The first step you should take is to examine whether the benefits of home ownership outweigh the advantages of renting, as renting is likely what you’re doing now. Read through the following chart and select the statements that best match your situation. The side with the most checks wins!

What kind of home can you afford?

It’s best to make an appointment with your credit union to discuss this thoroughly. They have lots of resources to help you determine what your needs are and the type of mortgage that will best suit your situation. However, it’s helpful to prepare as much as possible for that meeting.
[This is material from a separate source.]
Computed values

* TaV3C in C2/m, rich: C: r²SCAN γ (most stable face and termination, C-rich limit) 2.50 J m-2, electron work function for the energetically most favorable surface orientation and termination in the carbon-rich limit 4.21 eV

This chart can help you determine what income you need for a specific mortgage payment and rate. The calculations are based on a $95,000 mortgage, on a 30-year payment schedule, assuming a payment ratio of 25%.

Income to payment ratios 

Interest Rate / Monthly Mortgage Payment / Minimum Annual Income

  • 4%  /  $454  /  $21,770
  • 5%  /  $510  /  $24,476
  • 6%  /  $570  /  $27,370
  • 7%  /  $632  /  $30,338
  • 8%  /  $697  /  $33,460
  • 9%  /  $764  /  $36,691
  • 10%  /  $834  /  $40,017
  • 11%  /  $905  /  $43,426
  • 12%  /  $977  /  $46,905

Source: National Association of Home Builders, Economics Division.

Quick terms

  • Adjustable rate  An interest rate that rises and falls due to financial market conditions.
  • Amortization  The amount of time over which a debt is repaid in full by regular payments.
  • Equity  The value of a thing you own, after you subtract the money still owing on it. For example, it’s the value of your car after you subtract your loan, or the difference between the market value of your home and the amount of your mortgage (money you owe to your lender).
  • Escrow  Money, property or a legal document held in the possession of a third party until a specific condition has been fulfilled.
  • Fixed rate  An interest rate that doesn’t change, usually for a specific term.
  • Insurance (homeowners)  An amount you pay (usually monthly) to protect your home, property and belongings against fire, theft and other damage.
  • Insurance (mortgage)  A safeguard against you defaulting on your mortgage payments. Paid monthly. Usually assessed if you are unable to put 20% or more as a down payment on the cost of your home. 
  • Interest  Amount paid to your credit union for the use of the money loaned to you by your credit union.
  • Mortgage  An agreement by which money is lent for buying property.
  • Prime rate  The best rate a financial institution will offer its best members. The prime rate is indexed 300 basis points above the federal funds rate, which is the rate that banks charge each other for overnight loans.
  • Principal  An amount invested or lent, excluding interest, taxes or other fees. 
  • Term  A set amount of time for which an interest rate and payments are assessed (a smaller amount of time within the overall amortization of a mortgage).
  • Title  Right to ownership of a property, whether in your possession or not.